## Exercise
Only the total should be returned: the number of lines in the data that hold the string "aluminum".

(Stored items)
[Start of Attachment]
When the (1 1 0) surface of zinc-blende CdS (space group F-43m) (4.2 Å film) is calculated with PBE, the electron affinity is 3.91 eV. When CdS (P63mc) is measured, the electron affinity is 4.5 eV (approximate value).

Computed values

Hf2Sb3Te (space group P21/m, No. 11) was studied in r2SCAN+rVV10, where its mass per unit volume equals 9.67 g/cm^3, its E_hull (compound itself excluded from the hull) equals 128 meV per atom, its atomization energy per atom equals 4.54 eV atom⁻¹ and its DOS(EF) equals 0.34 per eV per atom. anorthite (Al2CaO8Si2) (space group P-1, No. 2) was studied in r2SCAN+rVV10, where its mass per unit volume equals 2.80 g/cm^3, its E_hull (compound itself excluded from the hull) equals 30 meV per atom and its atomization energy per atom equals 6.52 eV atom⁻¹. Experiment gives it a density of 2.76 g/cm³ (anorthite, specific gravity). Within DFT (r2SCAN), CuInSSe (space group I212121, No. 24) is found to have a mass per unit volume of 5.27 g/cm^3, an E_hull (compound itself excluded from the hull) of 5 meV per atom and an atomization energy per atom of 3.54 eV atom⁻¹. the barium copper oxide BaCu2O2 (space group I41/amd, No. 141) was studied in DFT (r2SCAN), where its mass per unit volume equals 5.97 g/cm^3, its E_hull (compound itself excluded from the hull) equals -4 meV per atom and its atomization energy per atom equals 4.58 eV atom⁻¹.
First-principles data

We ran GFN1-xTB (tight binding) on ordered InP<sub>0.8</sub>Sb<sub>0.2</sub> (I-4, No. 82) and found that its V/N is 27.8 Å³ per atom.
When BaMnGa<sub>2</sub>Ge (P4/mmm, No. 123) is calculated with AM05, the V/N is 20.3 Å³ per atom.
When Sn4TeSeS6 (R3m) is calculated with DFT (r2SCAN), the V/N is 25.5 Å³ per atom.
We ran PET-OMat-S (machine-learned potential) on RbYTe<sub>2</sub> (R3m, No. 160) and found that its V/N is 38.2 Å³ per atom.
We ran DFT (PBEsol) on PtTe<sub>5</sub> (P-1, No. 2) and found that its V/N is 28.2 Å³ per atom.
When IrPt2 (Immm) is calculated with r2SCAN+rVV10, the V/N is 14.8 Å³ per atom.
When Cu2ZnSnSe3Te (Cm) is calculated with DFT (r2SCAN), the V/N is 24.4 Å³ per atom.
We ran DFT (PBEsol) on Cu<sub>2</sub>ZnSiSSe<sub>3</sub> (Cm, No. 8) (+0.8% (001) biaxial strain) and found that its V/N is 20.0 Å³ per atom.
When Sr2AsI (R-3m) (+3% uniaxial strain along [1-100]) is calculated with DFT (r2SCAN), the V/N is 36.7 Å³ per atom.
We ran DFT-LDA on SrZn<sub>2</sub>In (F-43m, No. 216) and found that its V/N is 21.0 Å³ per atom.
We ran SCAN+rVV10 on LuTaGe4 (Amm2) and found that its V/N is 17.4 Å³ per atom.
When InGa<sub>3</sub>N<sub>3</sub>As (Cm, No. 8) (+2% (010) biaxial strain) is calculated with PET-OMat-S (machine-learned potential), the V/N is 15.6 Å³ per atom.
We ran hybrid DFT (HSE06) on MgCdSi<sub>2</sub>P<sub>4</sub> (I-4, No. 82) (+1.2% (001) biaxial strain) and found that its V/N is 21.2 Å³ per atom.
We ran DFT (r2SCAN) on Ta2Mo3C2N3 (P3m1) and found that its V/N is 10.5 Å³ per atom.
We ran r2SCAN+rVV10 on LaPt4Zn2 (I4/mmm) and found that its V/N is 17.2 Å³ per atom.
We ran DFT (PBEsol) on B<sub>4</sub>CO<sub>4</sub> (I-4, No. 82) (P = 10 GPa) and found that its V/N is 6.4 Å³ per atom.
When Mn<sub>3</sub>Pt<sub>2</sub> (P4/mmm, No. 123) (-1% uniaxial deformation along [100]) is calculated with DFT (PBEsol) (remark: not the ground state; doubtful), the V/N is 13.6 Å³ per atom.
When CaSn3O4 (P-62c) is calculated with hybrid DFT (HSE06), the V/N is 17.3 Å³ per atom.
We ran hybrid DFT (HSE06) on InGa<sub>2</sub>BAs<sub>4</sub> (R3m, No. 160) (-2.4% (0001) biaxial strain) and found that its V/N is 21.1 Å³ per atom.
We ran r2SCAN-L on TiAu<sub>2</sub>Zn (Fm-3m, No. 225) and found that its V/N is 16.5 Å³ per atom.
When Ge<sub>4</sub>SnC<sub>3</sub> (P3m1, No. 156) is calculated with DFT (r2SCAN), the V/N is 15.7 Å³ per atom.
We ran TM on NbIrCo (P63/mmc) and found that its V/N is 13.7 Å³ per atom.
We ran optB88-vdW on SiO<sub>2</sub> (P6<sub>3</sub>22, No. 182) and found that its V/N is 15.4 Å³ per atom. In the lab, SiO2 (P3121) shows a volume of 12.62 Å³/atom (diffraction).
We ran MS0 on AgMn2TlTe4 (I-42m) and found that its V/N is 32.3 Å³ per atom.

Q: What does r²SCAN give for the potassium sodium titanium telluride K₂Na₂TiTe₄ (C222) (biaxial ε_∥ = -2%, (100) plane) (remark: without LO-TO splitting)?
A: The maximum zone-center phonon frequency (no LO-TO splitting) is 292 cm⁻¹.

Task: estimate the PET-OMat-S (machine-learned potential) result for the iron aluminum silicide Fe₄Al₃Si (P4/mmm).
Answer: polycrystalline shear modulus in the Voigt-Reuss-Hill approximation 98.49 GPa, isotropic Young's modulus in the Voigt–Reuss–Hill (VRH) scheme 249.7 GPa, elastic modulus C11 264.2 GPa, elastic modulus C12 143.8 GPa, elastic modulus C13 133.4 GPa and elastic modulus C33 261.9 GPa

Q: What does PET-MAD-S 1.6 (machine-learned potential) give for the scandium aluminum nitride ScAl₃N₄ (Amm2) (+2% biaxial (010) strain at constant perpendicular cell length)?
A: The total energy per atom referenced to zero strain is 12.13 meV/atom and the average in-plane stress (σ_xx + σ_yy)/2 (tensile > 0) is 8.191 GPa.

Q: What does SevenNet-l3i5 (machine-learned potential) give for the vanadium nickel silicide VNiSi (Imma)?
A: The polycrystalline shear modulus in the Voigt-Reuss-Hill approximation is 96.60 GPa, the isotropic Young's modulus in the Voigt–Reuss–Hill (VRH) scheme is 255.1 GPa, the ν (Hill average) is 0.320, the polycrystalline longitudinal elastic wave velocity v_l is 7.619 km s⁻¹, the transverse wave speed c_T in a polycrystalline solid is 3.917 km s⁻¹ and the elastic Debye temperature θ_D is 568.7 K.

Task: estimate the PET-OMat-S (machine-learned potential) result for Ta₂RhNiCu₂Al₂ (P4̄m2) (remark: without LO-TO splitting).
Answer: maximum zone-center phonon frequency (no LO-TO splitting) 302 cm⁻¹

In experiments on InP (F-43m), the formation enthalpy is -88.7 kJ/mol (298 K).
Q: What does GGA-PBEsol give for B1 indium phosphide?
A: The E_form is -0.03 eV per atom.

Task: estimate the HSEsol result for the Ir-Rh-Cu compound Ir₂RhCu (I4̄m2) (same cell size and shape as Ir₂RhPt).
Answer: calculated band gap 0.00 eV

Task: estimate the r²SCAN result for ZnHg3S4 (Amm2).
Answer: density 6.484 g/cm^3, average nearest-neighbor distance 2.440 Å, a 4.101 Å, b-axis length 10.19 Å, unit-cell edge length c 9.748 Å and average S-site bond length (4 nearest neighbors) 2.516 Å

Task: estimate the GGA-PBEsol result for the Sc-Ag-Al compound Sc₃Ag₂Al (P3̄m1).
Answer: electronic density of states near the Fermi level (within about 0.2 eV) 0.806 states/eV per atom, polycrystalline shear modulus in the Voigt-Reuss-Hill approximation 33.87 GPa, isotropic Young's modulus in the Voigt–Reuss–Hill (VRH) scheme 90.13 GPa, elastic modulus C11 142.2 GPa, elastic modulus C12 74.14 GPa and elastic modulus C13 50.71 GPa

Task: estimate the r2SCAN+SOC result for Mo2PdSi3 (Amm2) (on the lattice of Mo2GeSi3).
Answer: calculated band gap 0.00 eV

Task: estimate the r2SCAN+rVV10 result for the V-Fe-Al compound V₂Fe₃Al (P4/mmm).
Answer: volume per atom 11.5 Å³ per atom

Task: estimate the DD-RSH-CAM result for CsAu₂Cl₂I (P2₁/m).
Answer: calculated direct band gap 3.119 eV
[End of Attachment]
## Reply
2